Plus you have to turn your computer on every 16 hours or less or you will lose all of your data.  It has a little rechargable battery that you must keep up with.  I dont know, but I wouldnt say this technology is game worthy yet.

I think I saw an article in this months Maximum PC somewhere on page 60-69 i think.

CHeck it out first.
Tin_Whisker
Member
+1|6735
I originally looked into ramdrives several years ago when building a HTPC.  That was going to have windows loaded on the ramdisk.  That device was a rocketdrive from Cenatek and it actuall drew power from the PSU while the computer was off to store files almost indefinetly.  This gigabyte product is something different, in which your right, has a battery. 

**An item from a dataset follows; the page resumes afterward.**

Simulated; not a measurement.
{"formula": "LuFe4B", "space_group": "P6/mmm", "property": "relaxed structure and formation energy", "method": {"name": "r²SCAN", "program": "dft", "known_error": "On magnetic metals in our tests, it missed measured formation enthalpies by 0.08 eV per atom and volumes by 2% on average. Its competing phases and elements may have used one too. Put on one zero, their energies agreed within 0.13 meV per atom in nine of ten, but about one magnetic run in fifty ended in another state."}, "notes": ["A learned potential took the relaxation's first steps, and DFT finished it. No distortion of lower symmetry was looked for, except any that an order of spins or orbitals brings, so the crystal may be unstable against one.", "The hull is built from a list of measured and predicted phases of these elements, in the same method. Most of those were relaxed by a learned potential and then loosely by DFT, which in a few left the potential's cell as it was.", "In our tests the cohesive energies of 22 transition metals missed by 0.4 eV per atom on average, and a compound carries its elements' errors in proportion.", "The states at the Fermi level are averaged over about 0.1 eV.", "A label such as Lu1 counts that element's sites, in the structure's order.", "Our list of phases has no other structure of this formula, so none was compared.", "r²SCAN puts the magnetic metals Cr, Fe and Co too low in energy beside many of their compounds, so one that has been made can seem unstable, most of all where that element is among its competing phases. In our tests, the formation energies of CoSb, Co₂P, Zr₂Co, HfCo₂, FeGe, FeSi and Cr₃Si lay about 0.1 to 0.2 eV per atom above measured ones, but those of Pt's alloys with Cr or Fe (CrPt₃, FePt, FePt₃ and Fe₃Pt) lay about as far below.", "r²SCAN can give a metal moments that are too large, or that the real one lacks, and can choose the wrong order."], "structure": {"cell": {"a": 5.013, "c": 7.022}, "sites": [["Lu", "1a", 0, 0, 0], ["Lu", "1b", 0, 0, 0.5], ["Fe", "2c", "1/3", "2/3", 0], ["Fe", "6i", 0.5, 0, 0.2848], ["B", "2d", "1/3", "2/3", 0.5]], "relaxed_in": "r²SCAN", "before_relaxation": {"source": "a calculated one from the Materials Project", "space_group": "P6/mmm", "cell": {"a": 5.001, "c": 7.008}, "sites": [["Lu", "1a", 0, 0, 0], ["Lu", "1b", 0, 0, 0.5], ["Fe", "2c", "1/3", "2/3", 0], ["Fe", "6i", 0.5, 0, 0.2858], ["B", "2d", "1/3", "2/3", 0.5]]}}, "values": {"formation_energy_eV_per_atom": -0.188, "energy_above_hull_meV_per_atom": 34, "cohesive_energy_eV_per_atom": 5.05, "band_gap_eV": 0.0, "states_at_fermi_level_per_eV_per_atom": 0.36, "unenhanced_sommerfeld_coefficient_mJ_per_K2_per_mol_of_atoms": 0.85, "density_g_per_cm3": 8.89, "volume_Å3_per_atom": 12.73, "magnetic_order": "ferromagnetic", "kind_of_order_is_decided_in_this_method": true, "net_moment_μB_per_formula_unit": 8.39, "dimensions_of_bonding": 3, "is_polar": false, "nearest_neighbours_Å": {"Fe–B": 2.09, "Fe–Fe": 2.47, "Lu–B": 2.89, "Lu–Fe": 2.89}, "neighbours": {"Lu1": "18 Fe (6 at 2.89 and 12 at 3.21 Å) and 2 Lu at 3.51 Å", "Lu2": "6 B at 2.89 Å, 12 Fe at 2.93 Å and 2 Lu at 3.51 Å", "Fe1": "9 Fe (6 at 2.47 and 3 at 2.89 Å) and 3 Lu at 2.89 Å", "Fe2": "2 B at 2.09 Å (88° apart), 6 Fe (2 at 2.47 and 4 at 2.51 Å) and 4 Lu (2 at 2.93 and 2 at 3.21 Å) [1 more Fe at 3.02 Å]", "B": "6 Fe at 2.09 Å and 3 Lu at 2.89 Å [BFe₆Lu₃ tricapped trigonal prism]"}, "lowest_mixture_of_other_formulas": [{"formula": "Lu6Fe23", "space_group": "Fm-3m", "share_of_atoms": 0.403, "formation_energy_eV_per_atom": -0.074, "structure_is_from": "the Materials Project"}, {"formula": "Fe", "share_of_atoms": 0.347}, {"formula": "LuB2", "space_group": "P6/mmm", "share_of_atoms": 0.25, "formation_energy_eV_per_atom": -0.769, "structure_is_from": "the Materials Project"}], "energy_above_that_mixture_meV_per_atom": 34}, "measured": ["Measured: saturation moment per atom 0.87 μB (CeCo4B type, 4.2 K)."], "notes_on_the_results": {"notes": ["The formation energy is relative to hcp Lu (ferromagnetic in r²SCAN, unlike the real metal; the moments lower it by about 25 meV per atom), ferromagnetic bcc Fe and α-rhombohedral B.", "The relaxed crystal is itself among the listed phases, one from the Materials Project, and the Materials Project or the COD lists a sample in its space group."]}, "run_times": {"relaxation_and_ground_state": ["r²SCAN single point, 16 runs: from 7 s (12 atoms, 384 k-points, light settings) to 4.7 min (12 atoms, 384 k-points, spin-polarised, light settings) on 4 vCPUs, summing to 12 min.", "r²SCAN single point, 2 runs (12 atoms, spin-polarised): 11 s (700 k-points) and 18 s (384 k-points, light settings) on 16 vCPUs (AMD EPYC).", "r²SCAN relaxation (12 atoms, 384 k-points, spin-polarised, 7 steps): 42 s on 4 vCPUs (Intel Xeon 6975P-C).", "r²SCAN relaxation, 3 runs (spin-polarised): from 16 s (12 atoms, 700 k-points, 4 steps) to 45 s (24 atoms, 120 k-points, 7 steps) on 16 vCPUs, summing to 95 s.", "r²SCAN single point, 3 runs (12 atoms, 384 k-points, spin-polarised, light settings): 35 to 73 s each on 4 vCPUs (AMD EPYC), summing to 3.0 min.", "r²SCAN single point (12 atoms, 384 k-points, spin-polarised, light settings): 83 s on 16 vCPUs (AMD EPYC).", "r²SCAN single point with band energies (12 atoms, 700 k-points, bands at 146 k-points, spin-polarised): 75 s on 4 vCPUs (Intel Xeon Platinum 8375C).", "Together these used 2.0 vCPU-hours."]}}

I wouldn't load windows on the drive; just bf2, any additional space I'd set as the swap file.  There are also software ramdrives that would work using the system memory  (This is actually the origin of ramdrives).  The problem would be each time you reboot, your ramdrive would start empty.  You'd simply have to set a batch file or script to copy your install back over to the ramdrive before you fired up the game.

The end goal would to be in-game quickly, to gain tactical advantage.  And hopefully decrease in-game jitters as aditional textures are cached or loaded.
topal63
. . .
+533|6752

Tin_Whisker wrote:

I searched for RAMDRIVE and iRAM & rocketdrive. 

Gigabyte has a solid state ram drive that holds up to 4GB of RAM.  I'm wondering how much my load times would improve if I bought a ram drive mounted it, throw a BF2 install on it and load the game and maps from there?
There is a way to do it. . . and make it stable or safe (sort of).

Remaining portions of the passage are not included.